→ Exercise text

Barbara Stanwyck movies
There have probably been few transformations more striking than that of Ruby Stevens of Brooklyn into Barbara Stanwyck of Hollywood – the highest-paid woman in the United States in 1944. Stanwyck, whose film career lasted from the dawn of the sound era to the mid-1960s, is Turner Classic Movies’ “Summer Under the Stars” subject on Tuesday, Aug. 19. (See Barbara Stanwyck movie schedule further below.)
Stanwyck was a performer all but incapable of a phony moment on screen. Strangely, considering the kinds of roles she played – sometimes sexy, sometimes malevolent, sometimes androgynous, sometimes all three – it’s curious that actresses like Bette Davis, Joan Crawford, and Katharine Hepburn have maintained large followings today while Barbara Stanwyck remains well-known chiefly among Old Hollywood aficionados.
Among TCM’s Barbara Stanwyck films, which ones should you check out? The answer is: all of them. If Barbara Stanwyck is in it, then it’s worth watching no matter the plot, the direction, or the other actors.
Particular recommendations
But which Barbara Stanwyck movies would I particularly recommend?
For starters, The Locked Door, a 1929 super-rarity that is a TCM (and probably a television) premiere. Don’t expect anything great, even though the film – a remake of the Norma Talmadge silent The Sign on the Door – was directed by the capable George Fitzmaurice (The Barker, Mata Hari). After all, this is 1929, when talkies mostly creaked and screeched.

→ What is required
Using the text on Barbara Stanwyck movies, explain in one or two sentences why readers are told not to expect anything great from The Locked Door.

→ Available data
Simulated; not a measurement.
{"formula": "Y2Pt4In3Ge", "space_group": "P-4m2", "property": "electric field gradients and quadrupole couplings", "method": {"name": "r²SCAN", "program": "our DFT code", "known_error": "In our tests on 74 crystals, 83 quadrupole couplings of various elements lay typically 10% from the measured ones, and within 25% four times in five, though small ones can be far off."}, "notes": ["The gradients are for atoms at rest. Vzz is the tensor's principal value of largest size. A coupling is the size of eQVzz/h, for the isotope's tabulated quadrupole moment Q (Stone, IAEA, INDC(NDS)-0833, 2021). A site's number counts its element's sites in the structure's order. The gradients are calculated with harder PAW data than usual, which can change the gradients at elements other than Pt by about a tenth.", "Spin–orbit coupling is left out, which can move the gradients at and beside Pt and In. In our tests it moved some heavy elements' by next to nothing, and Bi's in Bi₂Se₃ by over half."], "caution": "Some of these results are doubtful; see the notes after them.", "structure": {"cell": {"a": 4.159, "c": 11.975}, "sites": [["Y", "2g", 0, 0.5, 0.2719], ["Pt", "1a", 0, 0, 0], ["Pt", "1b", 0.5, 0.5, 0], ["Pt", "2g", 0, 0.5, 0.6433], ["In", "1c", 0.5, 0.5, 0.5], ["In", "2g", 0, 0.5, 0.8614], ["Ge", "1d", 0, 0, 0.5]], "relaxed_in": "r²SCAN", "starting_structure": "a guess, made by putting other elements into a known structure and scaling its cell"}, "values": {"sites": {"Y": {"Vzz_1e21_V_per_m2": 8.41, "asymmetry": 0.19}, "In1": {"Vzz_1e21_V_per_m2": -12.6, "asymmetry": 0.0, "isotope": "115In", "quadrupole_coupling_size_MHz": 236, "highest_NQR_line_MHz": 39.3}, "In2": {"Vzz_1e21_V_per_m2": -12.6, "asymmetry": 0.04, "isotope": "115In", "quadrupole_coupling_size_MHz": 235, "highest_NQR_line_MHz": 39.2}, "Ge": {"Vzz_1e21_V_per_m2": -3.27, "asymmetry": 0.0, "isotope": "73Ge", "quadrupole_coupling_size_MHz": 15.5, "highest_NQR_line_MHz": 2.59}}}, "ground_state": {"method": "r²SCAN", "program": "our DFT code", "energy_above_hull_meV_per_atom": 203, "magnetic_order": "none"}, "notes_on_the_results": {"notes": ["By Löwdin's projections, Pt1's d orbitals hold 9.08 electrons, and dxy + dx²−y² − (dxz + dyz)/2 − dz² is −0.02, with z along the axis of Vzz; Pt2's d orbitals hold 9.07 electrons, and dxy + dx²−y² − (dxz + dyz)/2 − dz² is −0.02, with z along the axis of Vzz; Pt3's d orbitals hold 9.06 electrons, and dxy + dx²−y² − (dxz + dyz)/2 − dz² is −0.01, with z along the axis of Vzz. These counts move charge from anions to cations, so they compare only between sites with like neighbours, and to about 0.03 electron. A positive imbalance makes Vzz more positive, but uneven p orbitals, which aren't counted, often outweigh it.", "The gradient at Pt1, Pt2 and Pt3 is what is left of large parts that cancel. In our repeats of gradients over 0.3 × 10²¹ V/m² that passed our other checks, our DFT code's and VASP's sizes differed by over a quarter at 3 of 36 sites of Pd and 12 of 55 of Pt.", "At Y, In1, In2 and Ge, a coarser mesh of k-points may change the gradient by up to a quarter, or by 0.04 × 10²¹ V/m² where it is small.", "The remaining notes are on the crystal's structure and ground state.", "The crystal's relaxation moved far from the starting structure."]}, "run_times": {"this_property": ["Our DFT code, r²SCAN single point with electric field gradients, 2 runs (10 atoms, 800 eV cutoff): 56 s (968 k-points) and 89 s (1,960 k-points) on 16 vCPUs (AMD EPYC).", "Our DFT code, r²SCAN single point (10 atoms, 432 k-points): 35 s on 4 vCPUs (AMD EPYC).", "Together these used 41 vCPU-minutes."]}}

→ Reply
The Locked Door dates from 1929, when talkies mostly creaked and screeched. For that reason readers are told not to expect anything great, even though the capable George Fitzmaurice directed it.